Work out how many lines in the data include the string "temperature"; reply with that number alone.

=== Information supplied ===

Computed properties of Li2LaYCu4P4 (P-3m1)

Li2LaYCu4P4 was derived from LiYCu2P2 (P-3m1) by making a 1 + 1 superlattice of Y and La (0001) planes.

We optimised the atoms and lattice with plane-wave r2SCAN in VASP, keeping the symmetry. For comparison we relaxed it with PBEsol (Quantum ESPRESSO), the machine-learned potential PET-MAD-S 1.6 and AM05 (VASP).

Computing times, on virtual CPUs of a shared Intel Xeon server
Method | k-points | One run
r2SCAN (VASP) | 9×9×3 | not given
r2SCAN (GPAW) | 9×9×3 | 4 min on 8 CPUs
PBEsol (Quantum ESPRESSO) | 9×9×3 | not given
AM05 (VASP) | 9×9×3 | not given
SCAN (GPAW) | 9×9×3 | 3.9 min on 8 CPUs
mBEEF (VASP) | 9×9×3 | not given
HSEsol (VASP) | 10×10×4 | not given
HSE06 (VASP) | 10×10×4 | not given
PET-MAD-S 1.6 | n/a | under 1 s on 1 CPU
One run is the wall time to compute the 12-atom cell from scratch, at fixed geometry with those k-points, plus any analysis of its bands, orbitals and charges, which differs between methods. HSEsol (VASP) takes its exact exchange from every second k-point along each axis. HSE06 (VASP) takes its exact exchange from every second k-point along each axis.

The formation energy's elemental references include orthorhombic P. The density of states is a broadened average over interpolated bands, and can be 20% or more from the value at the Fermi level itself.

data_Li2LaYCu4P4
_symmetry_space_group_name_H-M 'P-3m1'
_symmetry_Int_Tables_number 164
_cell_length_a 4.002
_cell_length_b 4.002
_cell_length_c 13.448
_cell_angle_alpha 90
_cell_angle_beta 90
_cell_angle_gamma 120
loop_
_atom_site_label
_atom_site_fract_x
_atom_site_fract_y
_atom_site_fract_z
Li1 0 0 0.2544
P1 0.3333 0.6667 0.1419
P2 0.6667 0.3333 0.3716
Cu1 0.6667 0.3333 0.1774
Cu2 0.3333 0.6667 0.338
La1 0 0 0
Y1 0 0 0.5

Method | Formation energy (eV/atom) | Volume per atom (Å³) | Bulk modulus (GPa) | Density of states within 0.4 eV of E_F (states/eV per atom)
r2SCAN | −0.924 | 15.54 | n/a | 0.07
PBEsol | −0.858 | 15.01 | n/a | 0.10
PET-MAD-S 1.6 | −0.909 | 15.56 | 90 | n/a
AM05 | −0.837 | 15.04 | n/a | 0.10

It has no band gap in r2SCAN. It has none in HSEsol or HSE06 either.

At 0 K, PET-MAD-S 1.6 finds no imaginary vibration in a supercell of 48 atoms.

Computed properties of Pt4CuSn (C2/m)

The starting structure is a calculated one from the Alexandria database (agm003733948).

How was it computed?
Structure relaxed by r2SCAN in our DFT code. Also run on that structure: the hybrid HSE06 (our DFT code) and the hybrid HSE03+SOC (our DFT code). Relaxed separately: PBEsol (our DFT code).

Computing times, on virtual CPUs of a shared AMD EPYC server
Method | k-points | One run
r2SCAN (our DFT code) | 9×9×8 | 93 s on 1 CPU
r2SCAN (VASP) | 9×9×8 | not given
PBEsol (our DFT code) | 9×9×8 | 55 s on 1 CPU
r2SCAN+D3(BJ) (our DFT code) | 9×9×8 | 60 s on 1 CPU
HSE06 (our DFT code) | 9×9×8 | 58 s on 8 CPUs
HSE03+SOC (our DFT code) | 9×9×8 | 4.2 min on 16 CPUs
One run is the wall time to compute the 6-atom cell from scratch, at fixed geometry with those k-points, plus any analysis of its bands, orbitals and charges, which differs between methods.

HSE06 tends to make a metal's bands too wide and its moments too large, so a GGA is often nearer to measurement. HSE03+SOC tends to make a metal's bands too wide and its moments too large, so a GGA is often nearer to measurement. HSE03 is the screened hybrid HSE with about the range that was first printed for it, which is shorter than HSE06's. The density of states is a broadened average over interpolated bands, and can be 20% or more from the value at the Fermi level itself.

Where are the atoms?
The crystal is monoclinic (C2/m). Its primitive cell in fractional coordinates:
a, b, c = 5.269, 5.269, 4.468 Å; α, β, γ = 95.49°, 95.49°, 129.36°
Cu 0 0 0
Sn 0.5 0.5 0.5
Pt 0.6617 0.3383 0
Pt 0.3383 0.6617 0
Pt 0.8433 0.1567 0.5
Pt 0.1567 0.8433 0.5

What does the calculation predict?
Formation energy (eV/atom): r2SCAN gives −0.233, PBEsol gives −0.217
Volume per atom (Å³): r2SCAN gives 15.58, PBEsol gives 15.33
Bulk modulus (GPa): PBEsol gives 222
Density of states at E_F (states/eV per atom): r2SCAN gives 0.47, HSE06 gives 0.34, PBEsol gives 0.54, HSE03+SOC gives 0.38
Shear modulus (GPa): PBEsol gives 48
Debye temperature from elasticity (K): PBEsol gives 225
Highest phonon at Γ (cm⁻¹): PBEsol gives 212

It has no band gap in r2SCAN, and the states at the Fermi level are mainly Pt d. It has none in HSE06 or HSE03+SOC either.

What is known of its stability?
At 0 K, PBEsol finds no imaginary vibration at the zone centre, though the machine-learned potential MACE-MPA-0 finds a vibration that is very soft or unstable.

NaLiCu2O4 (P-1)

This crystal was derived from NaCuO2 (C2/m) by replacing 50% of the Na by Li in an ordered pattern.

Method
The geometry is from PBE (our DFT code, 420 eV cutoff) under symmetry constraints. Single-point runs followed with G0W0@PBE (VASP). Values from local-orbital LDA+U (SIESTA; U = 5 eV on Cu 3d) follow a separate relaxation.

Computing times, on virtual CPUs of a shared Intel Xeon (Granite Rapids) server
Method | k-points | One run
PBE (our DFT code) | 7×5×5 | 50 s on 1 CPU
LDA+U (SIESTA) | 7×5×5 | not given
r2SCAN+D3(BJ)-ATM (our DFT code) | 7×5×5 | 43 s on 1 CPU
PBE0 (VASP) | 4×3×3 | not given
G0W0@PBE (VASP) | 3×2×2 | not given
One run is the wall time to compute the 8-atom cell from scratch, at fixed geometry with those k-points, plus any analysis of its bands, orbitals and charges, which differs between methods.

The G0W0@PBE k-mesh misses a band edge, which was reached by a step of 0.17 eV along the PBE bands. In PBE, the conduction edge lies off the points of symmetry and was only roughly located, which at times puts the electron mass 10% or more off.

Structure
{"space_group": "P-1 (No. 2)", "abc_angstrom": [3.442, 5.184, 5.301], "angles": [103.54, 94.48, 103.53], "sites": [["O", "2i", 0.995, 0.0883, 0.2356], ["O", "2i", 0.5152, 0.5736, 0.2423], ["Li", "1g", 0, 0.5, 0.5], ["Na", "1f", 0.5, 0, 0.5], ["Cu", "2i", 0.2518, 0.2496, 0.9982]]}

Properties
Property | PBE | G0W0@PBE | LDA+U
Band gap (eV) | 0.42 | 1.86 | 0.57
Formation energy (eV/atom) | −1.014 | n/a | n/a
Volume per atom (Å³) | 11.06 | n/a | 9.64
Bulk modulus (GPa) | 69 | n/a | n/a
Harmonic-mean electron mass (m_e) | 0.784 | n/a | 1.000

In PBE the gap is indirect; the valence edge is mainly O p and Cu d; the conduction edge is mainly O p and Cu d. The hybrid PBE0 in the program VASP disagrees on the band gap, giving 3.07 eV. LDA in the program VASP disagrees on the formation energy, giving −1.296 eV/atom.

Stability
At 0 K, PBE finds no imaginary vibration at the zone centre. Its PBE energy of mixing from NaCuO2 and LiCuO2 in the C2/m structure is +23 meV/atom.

===
=== Information supplied ===

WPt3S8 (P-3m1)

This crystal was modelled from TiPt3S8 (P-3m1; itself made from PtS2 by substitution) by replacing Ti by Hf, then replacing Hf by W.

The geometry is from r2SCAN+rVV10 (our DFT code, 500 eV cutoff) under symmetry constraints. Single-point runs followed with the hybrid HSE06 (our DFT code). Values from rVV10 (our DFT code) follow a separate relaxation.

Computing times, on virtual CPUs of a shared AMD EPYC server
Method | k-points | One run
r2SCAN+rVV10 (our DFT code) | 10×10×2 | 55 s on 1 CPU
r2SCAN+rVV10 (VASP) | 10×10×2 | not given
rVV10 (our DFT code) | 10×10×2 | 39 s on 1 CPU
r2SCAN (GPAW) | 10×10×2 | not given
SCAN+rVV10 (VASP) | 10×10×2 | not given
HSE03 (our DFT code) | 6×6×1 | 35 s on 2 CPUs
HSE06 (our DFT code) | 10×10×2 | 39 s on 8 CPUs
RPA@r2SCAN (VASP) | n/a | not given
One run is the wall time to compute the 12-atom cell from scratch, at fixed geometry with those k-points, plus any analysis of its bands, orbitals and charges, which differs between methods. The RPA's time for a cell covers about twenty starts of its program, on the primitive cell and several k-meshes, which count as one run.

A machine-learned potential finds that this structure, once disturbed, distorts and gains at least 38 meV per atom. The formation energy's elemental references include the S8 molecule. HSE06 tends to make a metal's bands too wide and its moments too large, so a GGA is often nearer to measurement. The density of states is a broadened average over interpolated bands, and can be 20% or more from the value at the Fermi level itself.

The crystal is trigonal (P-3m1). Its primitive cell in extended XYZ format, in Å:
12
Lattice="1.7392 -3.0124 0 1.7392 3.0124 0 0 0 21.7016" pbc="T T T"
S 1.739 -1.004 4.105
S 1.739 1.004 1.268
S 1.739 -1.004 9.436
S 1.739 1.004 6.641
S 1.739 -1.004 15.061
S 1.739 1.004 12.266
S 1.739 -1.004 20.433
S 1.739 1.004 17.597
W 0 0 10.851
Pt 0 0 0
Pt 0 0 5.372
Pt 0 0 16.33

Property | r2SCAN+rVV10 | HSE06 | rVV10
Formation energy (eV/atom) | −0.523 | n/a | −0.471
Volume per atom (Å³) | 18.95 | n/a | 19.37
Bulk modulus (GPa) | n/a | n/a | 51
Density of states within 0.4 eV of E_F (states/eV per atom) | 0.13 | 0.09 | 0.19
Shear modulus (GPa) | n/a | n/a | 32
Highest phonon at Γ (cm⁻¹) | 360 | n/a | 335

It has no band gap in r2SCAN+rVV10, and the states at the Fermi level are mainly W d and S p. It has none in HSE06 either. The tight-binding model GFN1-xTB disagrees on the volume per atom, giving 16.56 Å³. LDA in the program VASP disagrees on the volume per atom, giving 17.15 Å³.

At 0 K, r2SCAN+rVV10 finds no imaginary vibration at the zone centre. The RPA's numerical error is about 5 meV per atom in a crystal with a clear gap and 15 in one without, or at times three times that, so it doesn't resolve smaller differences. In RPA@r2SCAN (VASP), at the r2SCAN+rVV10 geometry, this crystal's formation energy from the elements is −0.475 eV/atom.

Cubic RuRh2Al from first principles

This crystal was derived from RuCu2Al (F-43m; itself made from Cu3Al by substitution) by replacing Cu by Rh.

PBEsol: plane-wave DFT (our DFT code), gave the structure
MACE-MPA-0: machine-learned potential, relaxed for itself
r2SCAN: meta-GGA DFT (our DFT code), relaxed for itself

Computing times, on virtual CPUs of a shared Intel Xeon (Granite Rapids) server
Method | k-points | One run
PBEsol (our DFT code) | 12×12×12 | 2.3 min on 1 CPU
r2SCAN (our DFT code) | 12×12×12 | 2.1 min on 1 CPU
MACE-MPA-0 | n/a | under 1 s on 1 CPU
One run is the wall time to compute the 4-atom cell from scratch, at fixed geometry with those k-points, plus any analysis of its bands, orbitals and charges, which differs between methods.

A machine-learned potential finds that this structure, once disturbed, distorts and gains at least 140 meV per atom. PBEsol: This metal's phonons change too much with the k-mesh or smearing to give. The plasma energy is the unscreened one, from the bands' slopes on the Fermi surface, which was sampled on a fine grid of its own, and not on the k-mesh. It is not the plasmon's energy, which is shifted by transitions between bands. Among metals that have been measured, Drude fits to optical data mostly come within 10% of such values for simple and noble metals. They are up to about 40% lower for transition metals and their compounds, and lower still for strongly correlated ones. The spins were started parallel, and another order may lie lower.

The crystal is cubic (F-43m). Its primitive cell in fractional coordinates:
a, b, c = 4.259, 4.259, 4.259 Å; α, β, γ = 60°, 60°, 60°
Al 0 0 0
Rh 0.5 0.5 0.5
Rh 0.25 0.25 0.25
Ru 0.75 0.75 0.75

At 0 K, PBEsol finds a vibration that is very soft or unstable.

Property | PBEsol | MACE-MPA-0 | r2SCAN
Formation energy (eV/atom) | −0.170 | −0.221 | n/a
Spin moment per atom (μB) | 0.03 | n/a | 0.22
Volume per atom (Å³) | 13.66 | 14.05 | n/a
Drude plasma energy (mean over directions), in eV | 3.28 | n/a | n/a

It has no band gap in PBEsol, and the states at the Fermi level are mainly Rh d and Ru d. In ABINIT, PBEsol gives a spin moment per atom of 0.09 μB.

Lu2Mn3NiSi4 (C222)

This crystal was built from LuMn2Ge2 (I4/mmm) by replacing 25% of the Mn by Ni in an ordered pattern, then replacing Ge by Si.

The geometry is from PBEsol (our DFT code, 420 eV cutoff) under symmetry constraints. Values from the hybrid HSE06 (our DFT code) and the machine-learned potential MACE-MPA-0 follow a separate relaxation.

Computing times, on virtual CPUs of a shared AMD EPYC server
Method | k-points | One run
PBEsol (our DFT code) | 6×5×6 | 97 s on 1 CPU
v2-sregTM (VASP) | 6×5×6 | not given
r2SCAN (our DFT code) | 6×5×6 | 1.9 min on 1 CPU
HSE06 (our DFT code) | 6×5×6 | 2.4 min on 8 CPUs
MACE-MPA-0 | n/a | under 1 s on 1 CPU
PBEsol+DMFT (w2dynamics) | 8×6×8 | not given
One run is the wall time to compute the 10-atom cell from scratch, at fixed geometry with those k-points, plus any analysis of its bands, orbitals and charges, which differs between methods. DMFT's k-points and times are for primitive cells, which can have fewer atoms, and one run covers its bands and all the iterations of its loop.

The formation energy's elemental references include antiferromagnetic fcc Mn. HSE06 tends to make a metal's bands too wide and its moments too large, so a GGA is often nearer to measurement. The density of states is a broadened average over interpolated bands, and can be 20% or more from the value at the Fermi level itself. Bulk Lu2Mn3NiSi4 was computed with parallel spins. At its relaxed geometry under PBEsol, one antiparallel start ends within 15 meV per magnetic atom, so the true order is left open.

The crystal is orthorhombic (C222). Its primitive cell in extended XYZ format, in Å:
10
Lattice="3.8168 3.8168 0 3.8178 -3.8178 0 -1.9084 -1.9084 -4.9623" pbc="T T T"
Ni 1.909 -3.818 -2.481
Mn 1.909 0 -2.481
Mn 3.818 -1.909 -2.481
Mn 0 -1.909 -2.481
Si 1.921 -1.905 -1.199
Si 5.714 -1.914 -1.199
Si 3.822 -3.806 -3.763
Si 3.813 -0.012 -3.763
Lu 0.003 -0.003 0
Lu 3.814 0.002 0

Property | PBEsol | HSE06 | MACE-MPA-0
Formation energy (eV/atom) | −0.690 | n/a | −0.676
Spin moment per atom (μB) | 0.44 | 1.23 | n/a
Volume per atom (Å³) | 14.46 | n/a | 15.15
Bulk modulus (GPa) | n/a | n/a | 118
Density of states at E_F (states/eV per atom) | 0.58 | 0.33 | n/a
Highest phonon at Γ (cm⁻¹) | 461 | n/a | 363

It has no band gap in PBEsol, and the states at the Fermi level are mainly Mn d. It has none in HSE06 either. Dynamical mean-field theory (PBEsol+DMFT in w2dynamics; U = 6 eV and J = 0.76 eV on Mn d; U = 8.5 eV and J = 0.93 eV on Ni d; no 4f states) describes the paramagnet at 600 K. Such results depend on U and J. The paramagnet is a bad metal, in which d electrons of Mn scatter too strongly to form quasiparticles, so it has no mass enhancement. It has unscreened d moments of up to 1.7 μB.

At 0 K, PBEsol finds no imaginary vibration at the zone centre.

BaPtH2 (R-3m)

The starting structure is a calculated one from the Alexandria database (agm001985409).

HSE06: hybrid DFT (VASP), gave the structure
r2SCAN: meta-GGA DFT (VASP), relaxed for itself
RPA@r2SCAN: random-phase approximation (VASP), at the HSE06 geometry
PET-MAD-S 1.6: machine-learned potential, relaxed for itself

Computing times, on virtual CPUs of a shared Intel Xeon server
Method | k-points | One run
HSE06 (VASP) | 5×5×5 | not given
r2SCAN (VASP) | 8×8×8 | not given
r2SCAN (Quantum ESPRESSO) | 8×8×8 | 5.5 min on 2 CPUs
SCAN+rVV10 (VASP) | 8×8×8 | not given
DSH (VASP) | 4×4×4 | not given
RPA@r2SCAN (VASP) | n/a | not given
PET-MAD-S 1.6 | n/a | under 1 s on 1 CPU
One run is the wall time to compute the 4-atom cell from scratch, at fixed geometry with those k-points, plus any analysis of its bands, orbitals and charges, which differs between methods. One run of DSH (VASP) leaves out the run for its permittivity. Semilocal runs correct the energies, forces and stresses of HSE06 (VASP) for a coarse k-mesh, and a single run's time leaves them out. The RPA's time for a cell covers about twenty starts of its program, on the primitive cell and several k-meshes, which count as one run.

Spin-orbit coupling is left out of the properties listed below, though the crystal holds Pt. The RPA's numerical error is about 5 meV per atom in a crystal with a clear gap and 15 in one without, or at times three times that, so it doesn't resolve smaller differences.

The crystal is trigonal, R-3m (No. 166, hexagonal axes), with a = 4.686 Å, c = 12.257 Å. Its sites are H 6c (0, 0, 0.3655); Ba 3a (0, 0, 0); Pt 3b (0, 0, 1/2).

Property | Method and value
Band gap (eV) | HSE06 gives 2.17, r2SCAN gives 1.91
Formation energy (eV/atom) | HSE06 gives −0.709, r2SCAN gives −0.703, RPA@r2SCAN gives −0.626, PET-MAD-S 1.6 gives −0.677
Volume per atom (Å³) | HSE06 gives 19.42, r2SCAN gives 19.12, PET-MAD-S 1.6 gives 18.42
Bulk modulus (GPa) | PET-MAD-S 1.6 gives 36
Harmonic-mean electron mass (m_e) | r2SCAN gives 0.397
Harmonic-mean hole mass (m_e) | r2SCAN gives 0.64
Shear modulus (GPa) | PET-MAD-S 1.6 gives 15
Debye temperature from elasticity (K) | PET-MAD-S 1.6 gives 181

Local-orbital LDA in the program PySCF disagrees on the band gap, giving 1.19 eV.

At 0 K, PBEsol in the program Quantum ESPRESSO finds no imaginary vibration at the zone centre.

===
=== Information supplied ===

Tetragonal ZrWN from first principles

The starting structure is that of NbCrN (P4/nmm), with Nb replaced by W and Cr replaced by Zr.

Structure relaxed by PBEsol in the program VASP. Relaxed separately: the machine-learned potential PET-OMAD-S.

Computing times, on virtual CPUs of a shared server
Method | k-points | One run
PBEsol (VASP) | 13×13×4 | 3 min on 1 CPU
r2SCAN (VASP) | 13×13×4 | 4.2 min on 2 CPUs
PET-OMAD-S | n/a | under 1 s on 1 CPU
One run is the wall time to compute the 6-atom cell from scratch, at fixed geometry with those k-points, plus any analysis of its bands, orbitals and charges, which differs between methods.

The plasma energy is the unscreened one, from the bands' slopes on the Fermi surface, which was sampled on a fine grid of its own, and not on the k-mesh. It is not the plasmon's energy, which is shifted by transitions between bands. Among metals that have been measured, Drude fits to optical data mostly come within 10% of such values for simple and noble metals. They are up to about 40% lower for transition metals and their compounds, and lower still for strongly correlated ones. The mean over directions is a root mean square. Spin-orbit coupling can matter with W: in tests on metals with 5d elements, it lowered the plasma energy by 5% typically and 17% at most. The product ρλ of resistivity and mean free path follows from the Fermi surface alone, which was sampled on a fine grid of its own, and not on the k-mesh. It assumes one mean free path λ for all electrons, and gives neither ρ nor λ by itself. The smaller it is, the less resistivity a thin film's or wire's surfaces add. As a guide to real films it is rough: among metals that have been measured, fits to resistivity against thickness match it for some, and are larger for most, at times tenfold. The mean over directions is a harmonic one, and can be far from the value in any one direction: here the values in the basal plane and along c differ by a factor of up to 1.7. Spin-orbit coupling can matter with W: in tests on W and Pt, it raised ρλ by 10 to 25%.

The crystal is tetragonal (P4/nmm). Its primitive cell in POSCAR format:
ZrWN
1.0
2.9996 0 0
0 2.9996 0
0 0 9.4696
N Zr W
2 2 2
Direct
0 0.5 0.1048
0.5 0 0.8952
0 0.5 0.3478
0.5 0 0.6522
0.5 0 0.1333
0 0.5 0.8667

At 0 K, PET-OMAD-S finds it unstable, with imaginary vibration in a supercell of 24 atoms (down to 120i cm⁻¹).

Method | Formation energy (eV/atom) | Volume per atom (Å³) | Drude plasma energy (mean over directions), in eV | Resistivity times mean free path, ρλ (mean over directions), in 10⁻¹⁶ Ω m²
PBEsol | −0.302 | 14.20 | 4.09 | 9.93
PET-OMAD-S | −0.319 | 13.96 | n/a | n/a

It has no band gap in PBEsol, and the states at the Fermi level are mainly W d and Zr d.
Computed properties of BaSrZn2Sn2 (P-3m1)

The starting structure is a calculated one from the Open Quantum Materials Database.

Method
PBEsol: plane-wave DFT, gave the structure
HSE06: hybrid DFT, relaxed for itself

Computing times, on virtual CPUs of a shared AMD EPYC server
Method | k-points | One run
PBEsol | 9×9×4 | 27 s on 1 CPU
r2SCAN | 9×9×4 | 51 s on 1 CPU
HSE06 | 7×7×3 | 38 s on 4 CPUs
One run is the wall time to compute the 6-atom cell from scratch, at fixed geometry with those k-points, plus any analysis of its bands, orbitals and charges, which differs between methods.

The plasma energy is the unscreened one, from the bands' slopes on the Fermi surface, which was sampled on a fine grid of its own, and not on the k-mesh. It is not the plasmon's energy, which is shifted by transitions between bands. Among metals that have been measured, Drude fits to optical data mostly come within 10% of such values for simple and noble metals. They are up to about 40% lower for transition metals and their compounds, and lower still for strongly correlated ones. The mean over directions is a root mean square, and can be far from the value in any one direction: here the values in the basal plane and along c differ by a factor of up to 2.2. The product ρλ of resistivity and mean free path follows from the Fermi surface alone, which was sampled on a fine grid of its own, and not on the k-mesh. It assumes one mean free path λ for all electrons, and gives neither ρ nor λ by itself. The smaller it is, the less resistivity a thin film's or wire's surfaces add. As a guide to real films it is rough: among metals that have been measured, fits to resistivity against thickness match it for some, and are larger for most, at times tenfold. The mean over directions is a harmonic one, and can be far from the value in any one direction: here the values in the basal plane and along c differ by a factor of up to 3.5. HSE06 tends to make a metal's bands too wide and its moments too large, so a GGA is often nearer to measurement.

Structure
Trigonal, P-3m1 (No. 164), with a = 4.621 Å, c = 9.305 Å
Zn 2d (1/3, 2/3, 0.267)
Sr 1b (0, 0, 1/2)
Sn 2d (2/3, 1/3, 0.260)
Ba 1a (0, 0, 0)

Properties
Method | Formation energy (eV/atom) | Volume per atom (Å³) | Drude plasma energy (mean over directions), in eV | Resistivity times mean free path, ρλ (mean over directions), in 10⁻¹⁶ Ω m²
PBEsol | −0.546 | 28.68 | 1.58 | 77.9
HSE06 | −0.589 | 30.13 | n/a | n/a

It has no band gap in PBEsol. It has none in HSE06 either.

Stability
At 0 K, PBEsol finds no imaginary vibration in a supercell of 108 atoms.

===

# Output for this exercise:
2